Secular society can only make sense of the riots through the language of morality. But the church is struggling, too
By Albert Radcliffe
The question: Is there a spiritual response to the riots? The riots in London, the Midlands, Liverpool and Manchester have been analysed from just about every angle: the sociological, psychological, moral and even the aesthetic, but Russell Brand’s Guardian article was a reminder of their underlying spiritual significance.
We say something is “spiritual” when it nourishes our sense of self and the self’s sense of its own worth. The spiritual is made up of all those inner realities of conscience and imagination that lie beyond the rational and emotional sides of our nature. For example, deep-seated, life-shaping attitudes are not the products of reason or feeling: they are created by events and relationships functioning permanently deep within our lives.
In a secular society like ours, the “spiritual” is a forgotten category, though it underlies all others. Its loss means that we can no longer understand adequately things like hope, trust, love and meaning. All that we have left to make sense of the recent evils of arson and looting is the language of morality, and that goes nowhere near deep enough.
Yet to say that something is spiritual is not to say that it’s therefore a good thing, a temptation for those attempting to live without religion; for just as our emotional lives can be stunted and corrupted, so too can our spiritual. The test for a healthy spirituality is always: “Does it shape us for the better or for worse; does it makes us more human or less?”
England is a society that’s increasingly adrift spiritually. It’s not that we live unspiritual lives – not even criminals can do that – but when we have no experience of healthy spiritualities we are likely to opt instead for those that are emotionally destructive and morally dysfunctional.

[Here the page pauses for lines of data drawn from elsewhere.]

in the DFT code, with no zero-point terms. A learned potential proposed the structures, r²SCAN+rVV10 converged them, and any other method is a single point on those. This sort of step missed our check against measurements. Against 5 measured activation energies of hydrides' and HCl's sticking on Si(001) and Ge(001), with zero-point terms added and the lowest of our mechanisms for each, r²SCAN+rVV10 was off by 0.35 eV on average (132% of their mean size), and too low in each. On the same structures the error was 0.32 eV (121%) in HSE06-D3(BJ), 0.25 eV (94%) in rev-vdW-DF2, 0.24 eV (88%) in RPBE. Of 4 differences over 0.3 eV between those cases, r²SCAN+rVV10 had the right sign in 4, and was off by 0.14 eV (30%) on average. An apparent activation energy of sticking is only a rough measure of the saddle's energy from the gas. RPBE has no dispersion term, so can put a state that dispersion binds, as it does a large adsorbed molecule, far too high. The methods' agreement is therefore also counted without it. A value “on a cluster” is a hybrid's on the slab, corrected to the named method on a cluster that is cut from it, and so isn't independent of that hybrid's."], "members": [{"member": "B₂H₆(g) → BH₃* + BH₃(g)", "note": "Only a part of the step has a saddle."}, {"member": "Ge₂H₆(g) → GeH₃* + GeH₃*", "note": "Its own record lists a doubt.", "r²SCAN+rVV10": 0.88, "HSE06-D3(BJ)": 0.95, "rev-vdW-DF2": 0.89, "RPBE": 0.74, "ωB97M-V on a cluster": 1.13}, {"member": "SiHCl₃(g) → SiHCl₂* + Cl*", "r²SCAN+rVV10": 0.39, "HSE06-D3(BJ)": 0.39, "rev-vdW-DF2": 0.46, "RPBE": 0.55, "ωB97M-V on a cluster": 0.5}, {"member": "SiH₂Cl₂(g) → SiH₂Cl* + Cl*", "r²SCAN+rVV10": 0.32, "HSE06-D3(BJ)": 0.33, "rev-vdW-DF2": 0.43, "RPBE": 0.5, "ωB97M-V on a cluster": 0.47}, {"member": "Si₂H₆(g) → SiH₃* + SiH₃*", "r²SCAN+rVV10": 0.36, "HSE06-D3(BJ)": 0.28, "rev-vdW-DF2": 0.38, "RPBE": 0.65, "ωB97M-V on a cluster": 0.35}], "agreement": {"margin": 0.03, "all methods but RPBE and ωB97M-V on a cluster": {"on_each_member's_sign": {"agree": 4, "disagree": 0}, "on_each_pair's_order": {"agree": 3, "disagree": 1, "too_close_to_tell": 2}}, "all 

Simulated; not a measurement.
{"formula": "C4H12Cl4Se2Te", "space_group": "P2_1/c", "property": "effective masses", "method": {"name": "r²SCAN+rVV10 without spin–orbit coupling or phonons, as the bare bands' conductivity masses, averaged over each edge's carriers at 300 K", "program": "The DFT code and BoltzTraP2 26.3.1", "known_error": "We have no test on crystals of molecules, whose masses depend strongly on the functional, and whose real carriers often hop as small polarons."}, "notes": ["A carrier's mass is the harmonic mean over directions.", "The distance to the next band is the least at one k-point, among the states within 0.1 eV of the edge.", "Spin–orbit coupling on its heavy atoms can change the masses markedly.", "Coordinates of k are in the reciprocal axes of the conventional cell.", "The remaining notes are on the crystal's structure and ground state.", "With spin–orbit coupling a gap in r²SCAN+rVV10 is usually too narrow, so it needn't be nearer the real one than the gap without."], "caution": "Some of these results are doubtful; see the notes after them.", "structure": {"cell": {"a": 6.375, "b": 13.092, "c": 8.559, "beta": 115.63}, "sites": [["C", "4e", 0.1262, 0.231, 0.635], ["C", "4e", 0.4712, 0.1287, 0.372], ["H", "4e", 0.0092, 0.2356, 0.1834], ["H", "4e", 0.0289, 0.2024, 0.5039], ["H", "4e", 0.2327, 0.1705, 0.7191], ["H", "4e", 0.33, 0.1108, 0.4066], ["H", "4e", 0.4163, 0.5631, 0.1095], ["H", "4e", 0.4293, 0.6948, 0.0574], ["Te", "2a", 0, 0, 0], ["Se", "4e", 0.3392, 0.1644, 0.1276], ["Cl", "4e", 0.1167, 0.536, 0.2575], ["Cl", "4e", 0.2989, 0.6266, 0.6931]], "relaxed_in": "r²SCAN+rVV10", "starting_structure": "a measured one from the Crystallography Open Database"}, "values": {"electron_mass_mₑ": 1.2, "electron_masses_by_direction_mₑ": {"along b": 0.74, "at 16° from the normal to the bc plane": 0.83, "at 16° from c": 28}, "electron_density_of_states_mass_mₑ": 3.1, "effective_density_of_conduction_states_at_300_K_per_cm3": 1.4e+20, "conduction_bottom_at": "Γ", "distance_to_the_next_conduction_band_eV": 0.0, "hole_mass_mₑ": 0.91, "hole_masses_by_direction_mₑ": {"along b": 0.57, "at 11° from the normal to the bc plane": 0.71, "at 11° from c": 8.5}, "hole_density_of_states_mass_mₑ": 1.4, "effective_density_of_valence_states_at_300_K_per_cm3": 4.1e+19, "valence_top_at": "zone-boundary point k = (0.5, 0, 0)", "distance_to_the_next_valence_band_eV": 0.36}, "ground_state": {"method": "r²SCAN+rVV10", "program": "dft", "energy_above_hull_meV_per_atom": 27, "magnetic_order": "none"}, "notes_on_the_results": {"notes": ["With spin–orbit coupling the conduction bottom is at the zone-boundary point k = (0.5, 0, 0), so the electrons' masses may differ from these.", "The remaining notes are on the crystal's structure and ground state.", "In our tests on crystals of molecules, so narrow a gap in r²SCAN+rVV10 was typically 25 to 40% narrower than HSE06's, which may itself be too narrow."]}, "run_times": {"this_property": ["r²SCAN+rVV10 single point with band energies, 7 runs (46 atoms, 20 k-points): from 8 s (bands at 1 k-point) to 93 s (bands at 320 k-points) on 16 vCPUs (Intel Xeon), summing to 5.8 min.", "BoltzTraP2, band interpolation and Boltzmann transport (46 atoms, 4 bands, 734 irreducible k-points): 22 s on 4 vCPUs (AMD EPYC).", "Together these used 95 vCPU-minutes."]}}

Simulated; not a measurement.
{"formula": "SeO2", "space_group": "P4_2/mbc", "property": "vacancy", "of": {"defect": "Se vacancy", "charge": 0}, "method": {"name": "r²SCAN+rVV10 supercell, relaxed in a fixed cell", "program": "dft", "known_error": "In 25 pure metals the vacancy's energy was 0.3 eV from the measured one on average and up to 1.1 eV off, and five vacancies other than O's in compounds with a gap were 0.2 to 1.1 eV too low; no alloy or metallic compound was checked, and of magnetic compounds only two oxides, whose O vacancies were 0.3 and 0.9 eV too high."}, "notes": ["It is in a supercell of 96 atoms that repeats every 11.7 Å.", "In the compound the chemical potential of Se is at most its element's, and wherever it is lower, the vacancy costs less by as much.", "Only the neutral defect was calculated, though in a crystal with a gap a charged one may cost less.", "The remaining notes are on the crystal's structure and ground state.", "The gap in r²SCAN+rVV10 is typically 20 to 30% too narrow, by our tests."], "caution": "Some of these results are doubtful; see the notes after them.", "structure": {"cell": {"a": 8.283, "c": 5.065}, "sites": [["Se", "8h", 0.1352, 0.207, 0], ["O", "8g", 0.3622, 0.8622, 0.25], ["O", "8h", 0.0586, 0.8278, 0]], "relaxed_in": "r²SCAN+rVV10", "starting_structure": "a measured one from the Crystallography Open Database"}, "values": {"formation_energy_with_its_atom_put_in_its_element_eV": 4.42, "element_as": "trigonal Se (space group P3_121)", "change_of_net_moment_muB": 0.0}, "ground_state": {"method": "r²SCAN+rVV10", "program": "dft", "energy_above_hull_meV_per_atom": 0, "magnetic_order": "none"}, "notes_on_the_results": {"notes": ["With no atom moved, it would take 10.80 eV in a run without spin, and perhaps far less with spin.", "Relaxing moves the nearest atoms: 3 O by between 1.18 Å inwards and 0.04 Å outwards. That counts only the distance from the site, and the whole move is up to 1.58 Å. The distances that shorten by 0.4 Å or more, to under 3.6 Å, are 1 O–O from 2.59 to 1.37 Å, 1 O–O from 2.59 to 1.49 Å, 2 O–Se from 4.18 to 2.84 Å and 1 O–O from 4.34 to 2.75 Å.", "The crystal's gap in r²SCAN+rVV10 is 4.03 eV, and the vacancy leaves 2.0 electrons in it, about 0.4 eV above the valence band. Its empty levels lie down to about 0.2 eV under the conduction band.", "A learned potential (PET-OMat) gave DFT its first guess. It also pushed the atoms around this vacancy to look for other minima, and the lowest that it reached in that way led DFT to the form that counts. Such a search can miss a still lower one. From the undistorted crystal, DFT reached the same energy. Two further starting structures for DFT had a new bond between two of the vacancy's anions. Those gave no clearly lower form. Also relaxed: the same site from a starting structure with bonded anions, 1.28 eV higher (its largest move is O's 1.89 Å, its shortest new contact is O–O at 1.47 Å and its highest filled level lies about 0.6 eV above the valence band)."]}, "run_times": {"this_property": ["The learned potential PET-OMat, relaxations of a supercell with a vacancy (95 atoms, 1 defect position): 3.8 min on 16 vCPUs (AMD EPYC).", "r²SCAN+rVV10 relaxation in a fixed cell, 5 runs (9 k-points): from 1.7 min (95 atoms, 8 steps) to 5.9 min (95 atoms, 19 steps) on 16 vCPUs, summing to 16 min.", "r²SCAN+rVV10 single point, 10 runs (95 atoms): from 54 s (9 k-points) to 2.2 min (9 k-points, spin-polarised) on 16 vCPUs (AMD EPYC), summing to 13 min.", "r²SCAN+rVV10 single point, 2 runs (24 atoms): 15 s (36 k-points) and 21 s (64 k-points) on 4 vCPUs (AMD EPYC).", "Together these used 8.9 vCPU-hours.", "Its runs, timed or not, include those on the perfect crystal, but not any shared ones behind its element's energy."]}}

I wish as an Anglican priest I could point uncritically to the Christian faith or to my own church for obvious answers to this recent upsurge in criminal violence – for until quite recently the church was England’s chief access to the spiritual dimension in life. But I can’t because, together with other institutions in our world, secular as well as religious, we are now, all of us, in serious spiritual trouble. Religions, too, are spiritually vulnerable.
Market capitalism, Christianity’s chief secular substitute, produces material goods and political freedoms in plenty; and these are good, though not when used to exclude other good things essential for spiritual health. The spiritual wells of our social life are running dry and the problem, being at root a spiritual one, affects everything. Believers, agnostics and atheists are in this together. This in no way excuses the breakdown in law and order, but it does explain why sermons from politicians and harsh sentences by the courts will prove inadequate for mending “broken Britain”.
The spiritual life of individuals and societies is built traditionally upon stories and rituals, teaching and example, discipline and prayer; but as the Christian basis of our culture has been largely abandoned, its place has not been taken by secular equivalents. Healthy spirituality is always creative; unhealthy spiritualities are invariably destructive. Religion might be only one spiritual resource among the many that we need, but without it we are on starvation rations.
The spiritual deficit in a multifaith society should concern unbelievers as well as believers. Christian humanists like myself should be in dialogue with secular humanists, as well as those of other faiths, for human nature is at root a spiritual nature. It should be well nourished among poor and wealthy alike. As WH Auden wrote, though alas in a line he came to regret: “We must love one another or die.”